Googling this topic finds plenty of people operating LEDs from 110v AC or 240v AC directly via a few components, but nothing in regards to low voltages.

For example, I have 7VAC and 10VAC handy, and a system that is currently all incandescent bulbs. Obviously this won't be changing at once, so SSR's to operate these will be AC, since they are a) cheaper, and b) the system is already up and running in AC.

however, I do plan to change these to LEDs at some point in the future, and would like to know, is it at all possible to operate regular LEDs from this same AC with only a few simple/cheap components added, or would I have to change both, the power source & SSRs?

Thanks in advance!

VIDGuide
06-08-2008, 11:39 PM
Ok, doing some follow up research, I may have answered my own question, but if an expert here could confirm it would be great! :)

From reading, along with the appropriate resistor, I would also need to fit a 1N4001 or similar AFTER the LED, to prevent the reverse wave exceeding the LED's reverse limit, is this correct? Otherwise, the LED will light fine, and the ripple at 50hz would be un-noticeable in a fixed position LED, correct?

Thanks for your help guys! :)

maffeirw
06-09-2008, 02:13 AM
Ok, doing some follow up research, I may have answered my own question, but if an expert here could confirm it would be great! :)

From reading, along with the appropriate resistor, I would also need to fit a 1N4001 or similar AFTER the LED, to prevent the reverse wave exceeding the LED's reverse limit, is this correct? Otherwise, the LED will light fine, and the ripple at 50hz would be un-noticeable in a fixed position LED, correct?
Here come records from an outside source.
ML-PBE0 gives AcScO3 (space group Pnma, orthorhombic) (remark: without LO-TO splitting) a highest optical phonon frequency at Γ of 677 cm⁻¹.

ML-r²SCAN+rVV10 gives SrCuGaSe3 (space group P-1, triclinic) (remark: without LO-TO splitting) a highest optical phonon frequency at Γ of 262 cm⁻¹.

ML-r²SCAN+U gives BaLaCo2O5 (space group P1, triclinic) (remark: without LO-TO splitting) a highest optical phonon frequency at Γ of 623 cm⁻¹.

ML-DFT (r2SCAN) gives Pt3IrO8 (space group P6_3mc, hexagonal) (remark: without LO-TO splitting) a highest optical phonon frequency at Γ of 675 cm⁻¹.

ML-r²SCAN+rVV10 predicts that RbK2Ag3As2 (space group R-3m) (remark: without LO-TO splitting) has a highest optical phonon frequency at Γ of 231 cm⁻¹.

ML-r²SCAN+rVV10 gives Rb2NaIn3Te6 (space group R-3c, rhombohedral) (remark: without LO-TO splitting) a highest optical phonon frequency at Γ of 187 cm⁻¹.

ML-DFT (r2SCAN) predicts that Cs2RbFe(CAs)6 (space group P21/c) (remark: without LO-TO splitting) has a highest optical phonon frequency at Γ of 1625 cm⁻¹.

ML-r²SCAN+rVV10 gives KNa2CuBr4 (space group Cmcm) (remark: without LO-TO splitting) a highest optical phonon frequency at Γ of 204 cm⁻¹.

ML-DFT (r2SCAN) predicts that ZnAl2O4 (space group P2_1/c, monoclinic) (remark: without LO-TO splitting) has a highest optical phonon frequency at Γ of 927 cm⁻¹.

ML-DFT (r2SCAN) gives GdYbV2O8 (space group I-4m2, tetragonal) (remark: without LO-TO splitting) a highest optical phonon frequency at Γ of 915 cm⁻¹.

ML-DFT (r2SCAN) predicts that TaVW (space group Imma, orthorhombic) (remark: without LO-TO splitting) has a highest optical phonon frequency at Γ of 374 cm⁻¹.

ML-DFT (r2SCAN) gives KSrInTe3 (space group Cmcm) (remark: without LO-TO splitting) a highest optical phonon frequency at Γ of 177 cm⁻¹.

ML-r²SCAN+U predicts that InAl(BO3)2 (space group R-3, rhombohedral) (remark: without LO-TO splitting) has a highest optical phonon frequency at Γ of 1255 cm⁻¹.

ML-DFT (r2SCAN) gives Zr2Sc6N5 (space group R32) (remark: without LO-TO splitting) a highest optical phonon frequency at Γ of 552 cm⁻¹.

ML-r²SCAN+U gives FeTiSnO6 (space group Cm, monoclinic) (remark: without LO-TO splitting) a highest optical phonon frequency at Γ of 767 cm⁻¹.

ML-DFT (r2SCAN) gives CaY2IrO6 (space group P2_1/c, monoclinic) (remark: without LO-TO splitting) a highest optical phonon frequency at Γ of 663 cm⁻¹.

ML-DFT (r2SCAN) predicts that Mn5Co5Rh4 (space group R-3m, rhombohedral) (remark: without LO-TO splitting) has a highest optical phonon frequency at Γ of 275 cm⁻¹.

ML-DFT (r2SCAN) gives Y3Mg3Ir2AuO9 (space group P2_12_12, orthorhombic) (remark: without LO-TO splitting) a highest optical phonon frequency at Γ of 703 cm⁻¹.

ML-r²SCAN+rVV10 predicts that antarcticite (CaCl2·6H2O) (remark: without LO-TO splitting) has a highest optical phonon frequency at Γ of 3713 cm⁻¹.

ML-r²SCAN+rVV10 gives BeSi3As2 (space group P-4m2) (remark: without LO-TO splitting) a highest optical phonon frequency at Γ of 575 cm⁻¹.

ML-r²SCAN+U gives Ba15Cu8SnO24 (space group C2) (remark: without LO-TO splitting) a highest optical phonon frequency at Γ of 584 cm⁻¹.

ML-r²SCAN+rVV10 gives CaAl2Cl8 (space group P2/c, monoclinic) (remark: without LO-TO splitting) a highest optical phonon frequency at Γ of 552 cm⁻¹.

ML-DFT (r2SCAN) predicts that FrK5F6 (space group C2/m) (remark: without LO-TO splitting) has a highest optical phonon frequency at Γ of 281 cm⁻¹.

ML-DFT (r2SCAN) predicts that Li2ZnSiO4 (space group Pc, monoclinic) (remark: without LO-TO splitting) has a highest optical phonon frequency at Γ of 917 cm⁻¹.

Neural-network predictions for real and hypothetical materials (not calculations)

Calculations on 76.5SiO2-14.8Y2O3-6.2Sc2O3-2.5Al2O3 glass (mol%) with ML-r2SCAN (remark: a learned potential made the glass) yield an estimated Eg (with band tails) of 4.62 eV.
Calculations on a (101) slab of monoclinic La4Pd2Ga5 [P2/m, no. 10] with ML-RPBE yield a N adsorption energy (RPBE) of -1.06 eV.
With ML-r2SCAN+rVV10, we obtain for a (10-1) slab of monoclinic Nb3Hf2Ga3C [C2/m, no. 12] a work function φ of 4.15 eV.
Calculations on the (011) surface of CuMgCrTe3 [Pmmm] with ML-r2SCAN+rVV10 yield a work function φ of 5.01 eV.
With ML-HSE06, we obtain for hexagonal AcAlN [P6_3/mcm, no. 193] an estimated bandgap of 0.00 eV.
With ML-r2SCAN, we obtain for triclinic Ba2B10S17 [P-1, no. 2] a static dielectric constant κ of 7.7.
With ML-HSE06, we obtain for tetragonal BiPSe4 [I-4, no. 82] a static dielectric constant κ of 23.4.
Calculations on triclinic Li8O(O2)3 [P-1, no. 2] with ML-r2SCAN yield a shear modulus of 44.2 GPa.
Calculations on a (210) slab of orthorhombic ZnAl2GeAs4 [P222_1, no. 17] with an ML model of the study of adsorption in HSE06 (starting from r2SCAN's structures) yield a HSE06 ΔE_ads(H) of -0.08 eV.
With ML-r2SCAN, we obtain for a-SiO2/(B,Ra)Ox/a-HfO2 (B:Ra = 75:25 in the interlayer) (remark: a learned potential made the glass; this method failed a lab check; the HfO2 is largely crystalline) a gate threshold voltage shift of -0.689 V.
Calculations on a dilute Ru impurity in bcc tantalum with ML-r2SCAN yield a solution energy E_sol (elemental solute reference) of -1.34 eV.
Calculations on a (0001) slab of trigonal Cu3InSn4Sb [P3m1, no. 156] with ML-RPBE yield an E_ads of OH (RPBE) of 0.33 eV.
Calculations on the Ni(100)/1L BiOBr junction with ML-r2SCAN+rVV10 yield an unrelaxed work of separation W_sep of 0.70 J/m².
Calculations on CaO(001) covered by RuAl(110) with ML-r2SCAN+rVV10 with HSE06 band edges yield an electron barrier height of 2.47 eV.
Calculations on orthorhombic Hf3Ti3Sn2C4 [P2_12_12_1, no. 19] with ML-r2SCAN yield an electrical resistivity at 300 K of 22.5 μΩ-cm.
Calculations on monoclinic KDyBeCdHgTe5 [C2/c, no. 15] with ML-r2SCAN+rVV10, quasi-harmonic to first order yield a direction-averaged linear expansion coefficient αL(300 K) computed with the r2SCAN functional of 14.8 ppm/°C.
Calculations on triclinic Ca2CuTaO6 [P-1, no. 2] with ML-r2SCAN+U (remark: without LO-TO splitting) yield a top zone-centre optical mode of 800 cm^-1.
With ML-r2SCAN, we obtain for Li2RuNbO6 [P2/c] a formation enthalpy of -2.12 eV atom⁻¹.
With ML-r2SCAN+rVV10 with HSE06 band edges, we obtain for the Al(100)/1L PtS2 junction (remark: this method failed a lab check) an electron barrier height of 1.09 eV.
Calculations on a (11-22) slab of trigonal BaBiAsO6 [P312, no. 149] with ML-r2SCAN yield an ionization potential of 6.46 eV.
With ML-r2SCAN with hybrid band edges, we obtain for amorphous Sc0.9Zr0.1O1.55 on 1L MoSe2 (remark: a learned potential made the glass; this method failed a lab check) a CBO (Sc0.9Zr0.1O1.55 − MoSe2) of 2.29 eV.
Calculations on the β-(In0.125Ga0.875)2O3/β-(Al0.375Ga0.625)2O3 heterojunction (substrate: β-Ga2O3(010)) with an ML model of a dielectric-dependent hybrid + SOC (remark: this method failed a lab check) yield a CBO (β-Al0.75Ga1.25O3 − β-In0.25Ga1.75O3) of 1.01 eV.
With ML-r2SCAN+rVV10, we obtain for 55Ta2O5-38.8SiO2-6.2GeO2 glass (mol%) (remark: a learned potential made the glass) an E_form of -2.96 eV atom⁻¹.
With ML-r2SCAN, we obtain for monoclinic Y6C3SeS2 [C2/m, no. 12] a formation enthalpy of -1.50 eV atom⁻¹.
Calculations on AgMg(110) on WSi2(001) (molybdenum disilicide structure) with ML-r2SCAN+rVV10 (remark: this method failed a lab check) yield a work of separation (WoS) of 2.27 J/m².
Calculations on cubic Ba2PaWO6 [Fm-3m, no. 225] with ML-r2SCAN+U yield a mh* of 1.65 m_e.
With ML-r2SCAN+rVV10 with HSE06 band edges, we obtain for cubic RbCaF3(100) on a rhombohedral BaTiO3(11-20) substrate a VBO (RbCaF3 − BaTiO3) of -2.87 eV.
Calculations on triclinic La2Hf3Zr2Mo6O31 [P-1, no. 2] with ML-r2SCAN yield a mh* of 13.4 m_e.
Calculations on Pm-3m NiAl(110) on Fm-3m HgF2(110) with ML-r2SCAN+rVV10 (remark: this method failed a lab check) yield a work of interfacial separation of 2.92 J/m².
With ML-HSE06, we obtain for monoclinic Sb2SiS6 [P2/c, no. 13] a clamped-ion dielectric permittivity ε(∞) of 6.84.
With ML-r2SCAN+rVV10, we obtain for hexagonal MgMoN2(10-12)/tetragonal ZnGeAs2(100) (remark: this method failed a lab check) a work of interfacial separation of 1.50 J/m².
Calculations on Ti3SiC2 in contact with ZnS(110) with ML-r2SCAN yield an interface energy of -1.43 J/m².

Properties predicted by machine learning for possibly hypothetical materials (not simulated directly):

ML-HSE06+SOC gives the Zn0.4375Cd0.5Mg0.0625S0.125Te0.875/AlAsSb (68.75% Sb) heterojunction, coherently strained to (001)-oriented GaSb (remark: this method failed a lab check) a valence band offset ΔEv (positive if lower in AlAs0.3125Sb0.6875) of -0.3 eV.
an ML model of the study of adsorption in HSE06 (starting from r2SCAN's structures) predicts that the (0001) surface of NdIn(BO3)2 in R-3 has a DFT-HSE06 adsorption energy of atomic hydrogen of 0.5 eV.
# Values estimated by a neural network for possibly hypothetical materials (not simulated directly)

Cu2MnO2(SiO3) (Pbam) by ML-r²SCAN+U => c-axis electron effective mass 5.3 m_0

Estimates, from a fitted model

Re: ML-estimated bandgap of Ag1 Be1 Cs1 Ge1 S4
It's 3.06 eV.

Re: ML-estimated highest phonon frequency of O18 Sr9 W5
It's 679 wavenumbers.

Re: ML-estimated heat conductivity of B2 Ba1 Be2 F2 Hg1 O6
It's 2.54 W/mK.

Re: ML-estimated lattice constant a of SrCd0.6Cu0.4SF (P4/nmm)
It's 3.909 Å.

According to ML-r²SCAN, amorphous SiO2/HfO2 with an oxide layer of 50% Ce and 50% La, at 10.9×10¹⁴ cations/cm² (remark: a learned potential made the glass; this method failed a lab check; the HfO2 is largely crystalline) has a threshold voltage shift ΔV_th of -0.541 V.
At the ML-r²SCAN level, amorphous SiO2/HfO2 with an oxide layer of 75% Nb and 25% Po (remark: a learned potential made the glass; this method failed a lab check; the HfO2 is largely crystalline) shows a threshold voltage shift ΔV_th of -0.645 V.
According to ML-r²SCAN, the amorphous SiO₂/HfO₂ interface modified by an oxide layer of 50 at.% Gd and 50 at.% Ta on a cation basis (remark: a learned potential made the glass; this method failed a lab check; the HfO2 is largely crystalline) has a threshold voltage shift ΔV_th of -0.209 V.
At the ML-r²SCAN level, amorphous SiO2/HfO2 with an oxide layer of 75% Tl and 25% Ge (remark: a learned potential made the glass; this method failed a lab check; the HfO2 is largely crystalline) shows a threshold voltage shift ΔV_th of -1.059 V.
According to ML-r²SCAN, the amorphous SiO₂/HfO₂ interface modified by an oxide layer of 75 at.% Nb and 25 at.% Ag on a cation basis (remark: a learned potential made the glass; this method failed a lab check; the HfO2 is largely crystalline) has a threshold voltage shift ΔV_th of -0.443 V.
At the ML-r²SCAN level, the amorphous SiO₂/HfO₂ interface modified by an oxide layer of 50 at.% Al and 50 at.% Ge on a cation basis (remark: a learned potential made the glass; this method failed a lab check; the HfO2 is largely crystalline) shows a threshold voltage shift ΔV_th of 0.121 V.
At the ML-r²SCAN level, the amorphous SiO₂/HfO₂ interface modified by an oxide layer of 75 at.% In and 25 at.% Be on a cation basis (remark: a learned potential made the glass; this method failed a lab check; the HfO2 is largely crystalline) shows a threshold voltage shift ΔV_th of -0.110 V.
At the ML-r²SCAN level, the amorphous SiO₂/HfO₂ interface modified by an oxide layer of 75 at.% Pm and 25 at.% Sr on a cation basis (remark: a learned potential made the glass; this method failed a lab check; the HfO2 is largely crystalline) shows a threshold voltage shift ΔV_th of -0.748 V.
formula	theory	electron barrier [eV]
Ce(001) on KBr(110) (rock salt structure)	ML-r²SCAN+rVV10 with HSE06 band edges	0.97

# Predictions of a model fitted to DFT for known or invented materials

Formula & Functional & Remark & Conduction band offset E_c(In0.625Al0.375P0.5Sb0.5) − E_c(GaSb) [eV] \\
\hline
gallium antimonide/In0.625Al0.375P0.5Sb0.5 (substrate: GaAs0.1875Sb0.8125(001)) & ML-HSE06 with spin–orbit coupling & this method failed a lab check & -0.03 \\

Thanks for your help guys! :)


I’m far from an expert but I’ve been running a couple of LED’s in the middle of my 12v AC landscape lighting system for a couple of weeks now without trouble. I calculated the resistance needed to provide the appropriate forward voltage & current to the LED using one of the LED calculators I found in Reference Depot forum. I am assuming that none of the LED’s will have a lower reverse voltage that forward voltage (at least I haven’t seen any LED specs which showed that as yet). So the resistor should take care of maintaining the voltage below critical levels without the need for an additional diode. I have run both multiple LED’s in series with a single resistor 3 (30ma 3.4v) as well as a single higher powered LED (100ma warm white) and matching resistor with the 12v AC supply without any problems even while other incandescent bulbs burn on the same circuit. See attached pictures. LED on left in the first picture.
I’ve also put together a tester using the another 12v AC supply for testing the Ren16 I am building (16 single LED’s with corresponding resistors) which also is working fine.

For info on the tester see:
http://www.doityourselfchristmas.com/forums/showthread.php?p=30954#post30954

Hope this helps :)

ppohlman
06-09-2008, 10:08 AM
VIDGuide-
I too am not an expert but I've been dabbling around with building a 4x color LED AC light (120VAC) that can be controlled by Vixen. One thing I'm doing is installing all LEDs in pairs. With LEDs installed in an opposing fashion, you wouldn't need to extra diode. This would also help to "remove" the semi-visible 50/60Hz flicker if the LEDs are right next to each other.

I've already built the LED portion of the light and have tested it on a test setup and it works great. I'm just trying to figure out how to make a nice overall package that I'm going to screw it into my lamp post.

maffeirw
06-09-2008, 11:26 AM
VIDGuide-
I too am not an expert but I've been dabbling around with building a 4x color LED AC light (120VAC) that can be controlled by Vixen. One thing I'm doing is installing all LEDs in pairs. With LEDs installed in an opposing fashion, you wouldn't need to extra diode. This would also help to "remove" the semi-visible 50/60Hz flicker if the LEDs are right next to each other.

I've already built the LED portion of the light and have tested it on a test setup and it works great. I'm just trying to figure out how to make a nice overall package that I'm going to screw it into my lamp post.

That's a great idea, if you don't mind I'll use it on my deck lights. I was going to add a second LED anyway, now I can just put them in parallel using the same resistor. Brighter and less flicker great combination. Thanks :D

ppohlman
06-09-2008, 11:32 AM
Not a problem. I'm glad I could help.

It wasn't my idea, though. I just got different ideas from the web and put them together for my project.

omzig
06-09-2008, 11:47 AM
I don't see what the big deal is with using a few standard rectifiers when you can get 1N4001-1N4004's from Mouser for 3¢ or less. Even if you use 4 of them for full-wave, you're still only talking 12¢! I bought 100 1N4004's from Mouser for $2.50.

I used some surplus white LED's for night lighting on my pool deck. I just used 4 1N4004's in bridge fashion for full-wave rectification. I heat shrunk them and put them in the landscape transformer enclosure that I'm using.

dmcole
06-09-2008, 11:48 AM
FWIW, here's my little primer on using LEDs in a garden-lighting environment (i.e.: 12v AC):

http://www.45mm.com/lighting/leds.html

\dmc

VIDGuide
06-10-2008, 01:36 AM
Thanks for the info guys, you have all been extremely helpful. The idea of doubling them in reverse is perfect, and even if I have to put a proper diode in there, its not expensive, thats great! Thanks again guys!